Seven Steps to Writing Success has long championed the principles outlined in AERO’s Writing Instruction Model, meaning schools using the program are already closely aligned with AERO’s recommendations. Schools new to Seven Steps will find a ready-made pathway to bring the model to life through proven strategies that make writing practical, engaging and effective in the classroom.
Here’s how Seven Steps aligns with AERO’s recommendations:
1. Building knowledge and language skills
AERO’s model highlights the importance of building students’ content knowledge and language skills as the foundation for effective writing in any subject area. This involves explicitly teaching facts, concepts, genres and text features.
The Seven Steps approach supports this by immersing students in texts as a starting point for writing. This ensures students are exposed to the content knowledge and language devices they need to bring their ideas to life.
2. Teaching students about genre
AERO emphasises that genre knowledge is critical, with students needing to understand the structure, purpose and audience expectations of each text type.
The Seven Steps approach explicitly teaches this by exploring these elements in narrative, persuasive and informative texts. Students learn about the structure and features of different types of text and how these vary based on purpose and audience. Deconstructing and analysing different texts using the writing graph demystifies genre structures, making them more accessible and achievable for students.
3. Providing explicit instruction about writing
AERO highlights the importance of explicit instruction, where teachers model writing, guide students through joint construction, and gradually release responsibility using the ‘I do, we do, you do’ approach.
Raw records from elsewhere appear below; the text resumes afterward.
## krypton in Fm-3m
r2SCAN+D3(BJ)-ATM+SOC results
volume: 46.6 Å3/atom

## MgSnS2 in P4/nmm
PBEsol results
E_form: -0.91 eV/atom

DFT results

Calculations on Y3In2Al4 (C2/m) with DFT (r2SCAN) yield a reflectance (450 nm) of 56 %, a reflectance (550 nm) of 53 %, a reflectance (633 nm) of 53 % and a reflectance (650 nm) of 54 %.
Calculations on EuCo2Si2 (I4/mmm) with DFT (r2SCAN) yield a reflectance (450 nm) of 41 %, a reflectance (550 nm) of 39 %, a reflectance (633 nm) of 46 % and a reflectance (650 nm) of 46 %.
With DFT (r2SCAN), we obtain for Y6Au2Al (Immm) a reflectance (450 nm) of 49 %, a reflectance (550 nm) of 54 %, a reflectance (633 nm) of 57 % and a reflectance (650 nm) of 58 %.
With r2SCAN+rVV10, we obtain for AgTeSe2 (Pmn21) a reflectance (450 nm) of 29 %, a reflectance (550 nm) of 29 %, a reflectance (633 nm) of 33 % and a reflectance (650 nm) of 34 %.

Seven Steps aligns closely with this by embedding modelling and demonstration into every step. Teachers first show what effective writing looks like, then scaffold student attempts through joint activities, before students practise the techniques independently, building confidence and mastery over time.
4. Practising writing
AERO stresses the need for students to write frequently, progressing from sentences to paragraphs and eventually to extended texts, with scaffolds gradually removed along the way.
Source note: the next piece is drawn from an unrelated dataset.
Computed values

PW91 run on W2Hf2C3 (R-3m, No. 166) finished: near-Fermi-level density of states (DOS, window half-width ≈ 0.4 eV) = 0.454 states/eV per atom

The Seven Steps approach supports this by encouraging students to learn, practice and master each Step in isolation before tackling a complete text. Taking small, manageable Steps reduces the cognitive load for students, making writing fun and achievable for all ability levels. Repetition meanwhile builds students’ muscle memory, preparing students to confidently apply their skills in longer pieces of writing.
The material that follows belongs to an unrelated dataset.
We ran PBE+D2 on Ti2Cl3I3 in Pm and found that its net spin moment is 0.0 μ_B/atom. When KCrF3 (potassium chromium trifluoride) in C2/m, No. 12 is calculated with r2SCAN, the net spin moment is 0.8 μ_B/atom. When Fe8Co4NiPd3 in Pmm2, No. 25 is calculated with optB88-vdW, the net spin moment is 1.8 μ_B/atom. We ran PBE on the (110) face of Fe2PtPd in P4/mmm, No. 123 (3.8 Å thick) and found that its net spin moment is 1.8 μ_B/atom. We ran PBE on RuCoCuAl3 in Amm2 and found that its net spin moment is 0.1 μ_B/atom. We ran LDA on α-iron and found that its net spin moment is 2.2 μ_B/atom. When it is measured, the saturation moment per atom is 2.22 μB (magnetization). When the (11-20) face of PdNi in P-6m2, No. 187 (6.6 Å thick) is calculated with PBEsol, the net spin moment is 0.5 μ_B/atom. When the (110) face of Ru2FePb in Fm-3m, No. 225 (11.0 Å thick) is calculated with LDA (VWN), the net spin moment is 0.9 μ_B/atom.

5. Assessment and Feedback
AERO emphasises that assessment and feedback should be ongoing, not reserved for the end of the writing process. Both formative and summative assessments play a role in guiding learning, while timely feedback drives student improvement.
Seven Steps supports this by encouraging teachers to share and celebrate student writing, provide explicit feedback targeted at specific authorial techniques, and give students time to revise and improve their work. These focused checkpoints align seamlessly with AERO’s formative assessment principles, ensuring feedback is practical, constructive and immediately actionable.
Building a positive writing culture
Both AERO’s Writing Instruction Model and the Seven Steps approach view writing as a process, not just a product. They share a commitment to explicit teaching, structured support and meaningful feedback – all with the goal of helping students grow into confident, capable writers.
Seven Steps brings this vision to life in the classroom. With practical strategies, engaging activities and a clear step-by-step framework, teachers can align seamlessly with AERO’s recommendations while making writing exciting and achievable for every learner.
Ultimately, Seven Steps empowers educators to do more than just teach writing – it helps them nurture a positive writing culture where students write with purpose, creativity and confidence. Backed by research and proven by classroom practice, it provides schools with a ready-made pathway to stronger writing outcomes and a lasting love of writing.